We also want to know the current value of the Hubble constant, in km/sec/Megaparsec

the current rate of increase of the size of the universe, i.e., dR/dt, in Megaparsecs/eon,

do note that this number is greater than the speed of light measured locally,

and the current value for q0, which is the second derivative, appropriately normalized:

q0 = -(d^2R/dt^2)(R/H0^2), which is dimensionless:

> H0:=sqrt(evalf(A/R0^3+B2/R0^4 -k/R0^2-Lambda3))*(2.9979*10^5);

> Rdot:=H0*R0*cMpc/(2.9979*10^5);

> qnum:=A/(2*R)+B2/R^2+Lambda3*R^2;

> qnum0:=evalf(subs(R=R0,qnum));

> qdenom:=r1/r^2;

> qdenom0:=evalf(subs(r=R0,qdenom));

> q0:=qnum0/qdenom0;

We also want to know about the source that is observed on Earth today with a redshift of Z=5. This implies

immediately that it was emitted when R=R(t) was R0/(Z+1) = 1083.3 Mpc. Again looking at the tables, this

gives us a value for eta of 0.596 and for t of approximately 0.48 Mpc, which is 1.56 billions of years after

the initial Big Bang, or 9.12 billions of years ago.

> RZ:=evalf(R0/6); etaZ:=0.596; TZ:=0.48; tZ:=TZ/cMpc; DeltaTZ:=t0-tZ;

To determine the current metric distance of that source from us, we multiply the current value of R(t),

namely R0, by the difference in eta between the emission event and the reception event, the result being

given in Megaparsecs. We see that this source is now 89% of the distance R0 away from us.

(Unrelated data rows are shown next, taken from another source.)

Computed values

| compound | system | functional | remark | core-level Ga 2p3/2 binding energy (from the vacuum level of the adsorbate-free surface, calibrated to one measured line) [eV] |
|---|---|---|---|---|
| amorphous InGaZnO$_{4}$ surface at a coverage of 6.9 OH per nm² | surface Ga atom (bonded to 3 O, and to O of the adsorbate; 1.2 Å below the adsorbate-free surface's top heavy atom) beside intact adsorbed AlMe2(OiPr), coverage 0.86 per nm² | HSE06 ΔSCF on r²SCAN+rVV10 geometries | its lab check passed, but had no case like this; one small patch, and a learned potential made the glass; the surface is metastable, as it has a lower form; its calibration, in a metal, may not carry over; a bond of the surface opens | 1122.47 |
DFT results

| crystal | space group | case | theory | remark | magnetic moment [μB/atom] | measured |
|---|---|---|---|---|---|---|
| cubic MnAu2Ga | Fm-3m, cubic | - | HISS | - | 1.1 | - |
| rhombohedral PtNi3 | R-3m, rhombohedral | - | HSE | - | 1.0 | Ni0.75Pt0.25 (alloy): saturation moment per atom = 0.44 μB |
| MgCoMn3O8 | P63mc | - | GGA-PBEsol | not the ground state | 0.9 | - |
| trigonal ReWSe2Te2 | P3m1, trigonal | - | r2SCAN+rVV10 | - | 0.2 | - |
| tetragonal Li3UO4 | I4/mmm, tetragonal | +3% strain applied along the [100] axis | PBEsol+U | - | 0.1 | - |
| triclinic MnPtSe4 | P-1, triclinic | - | optB88-vdW+U | - | 0.0 | - |
| BaSrRhNiO6 | F-43m | - | AM05 | doubtful: the run may have ended in a false, metastable or unconverged electronic or spin state | 0.0 | - |
| trigonal CsNaMoCl6 | P312, trigonal | - | r2SCAN+rVV10 | - | 0.2 | - |
| monoclinic Ca3MnC4 | C2/m, monoclinic | - | optB88-vdW | - | 0.2 | - |
| LiRuF6 | R-3 | - | rVV10+U | - | 0.4 | - |
| HfNi5 | Cmmm | on the lattice of HfPd5 | PBEsol+SOC | - | 0.1 | - |
| cubic ScTiFe4 | F-43m, cubic | - | AM05+SOC | doubtful | 1.0 | - |
| rhombohedral TiV2MoO6 | R3, rhombohedral | biaxial ε∥ = +2.4%, (11-20) plane | LDA+U | - | 0.4 | - |
| orthorhombic MnCoIrSn | Pmmm, orthorhombic | - | optB88-vdW | - | 1.1 | - |
| MnCoGa | I4mm | - | HSE12s | - | 2.0 | - |
| cubic CaTiZnGa | F-43m, cubic | with the lattice vectors of CaScZnGa | SCAN+rVV10 | - | 0.4 | - |
| hexagonal Hf2TiMnAl3 | P6mm, hexagonal | - | PBEsol+SOC | doubtful | 0.2 | - |
| orthorhombic Fe6CoNi2Si3 | Imm2, orthorhombic | - | r²SCAN | - | 1.4 | - |
| MnNi2 | Fd-3m | - | OFR2 | not the ground state | 1.7 | - |
| CoNi3 | R-3m | +0.8% biaxial strain in the (0001) plane | r²SCAN | - | 1.0 | unstrained Co0.25Ni0.75 (alloy, Fm-3m): saturation moment per atom = 0.89 μB |
| tetragonal CoPt8 | I4/mmm, tetragonal | - | HSEsol | - | 0.5 | - |
| tetragonal MgTaCo2 | P4/mmm, tetragonal | - | r²SCAN | - | 0.3 | - |
| cubic ZrCoPtZn | F-43m, cubic | with the lattice vectors of ZrCoNiZn | MS-B86bl | - | 0.3 | - |
| monoclinic CoRhO4 | P2/m, monoclinic | - | vdW-DF2 | - | 0.1 | - |
| MoCu4Al3 | P4/mmm | on the lattice of MoRu4Al3 | HSE | - | 0.2 | - |
| orthorhombic Mn5SbAs4 | Immm, orthorhombic | - | GGA-PBEsol | - | 1.7 | - |
| monoclinic Co3Ni5 | P2/m, monoclinic | - | HISS | doubtful: the cell isn't fully relaxed | 1.3 | - |
| TbZnSn2 | P4/nmm | - | r²SCAN | - | 1.5 | - |
| rhombohedral LaFe2Al | R-3m, rhombohedral | - | rSCAN | - | 1.0 | - |
| orthorhombic Mn5Si | Cmmm, orthorhombic | at a pressure of 8 GPa | OFR2 | - | 0.5 | - |
| monoclinic HgMn3S2Te2 | Cm, monoclinic | - | HISS | - | 0.0 | - |
| cubic MnRuPdAl | F-43m, cubic | with the lattice vectors of MnRuNiAl | WC | - | 1.0 | - |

Calculated properties

[PBEsol ΔSCF on r2SCAN+rVV10 geometries] ZrO2(-111) (monoclinic, hydroxylated, bridging OH at 4.5 nm⁻²), surface Zr atom (bonded to 6 O, and to N of the adsorbate; 1.8 Å below the adsorbate-free surface's top heavy atom) beside intact adsorbed aniline, coverage 0.75 per nm² (remark: its lab check passed, but had no case like this; its calibration, in a metal, may not carry over; a bond of the surface opens; less sure for a transition metal in a compound): BE(Zr 3d5/2) relative to E_vac of the surface prior to adsorption (single-line experimental calibration) = 185.75 eV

> LZ:=R0*(eta0-etaZ); fract:=LZ/R0;

Lastly we are asked about the particle horizon. There we pretend that light could now be received that was

originally emitted at (or almost at) the time of the Big Bang, so that it has had an arc-time, eta, to travel of the

current value of eta, called eta0 above. The current metric distance to a galaxy at that horizon is then given by

the following calculation, where we see that it is 140% of the distance R0 away from us, at this time.

> LPart:=R0*(eta0-0); fractPart:=LPart/R0;

All answers to questions about a maximum radius are irrelevant here, since this particular universe has no

maximum, but continues to expand forever.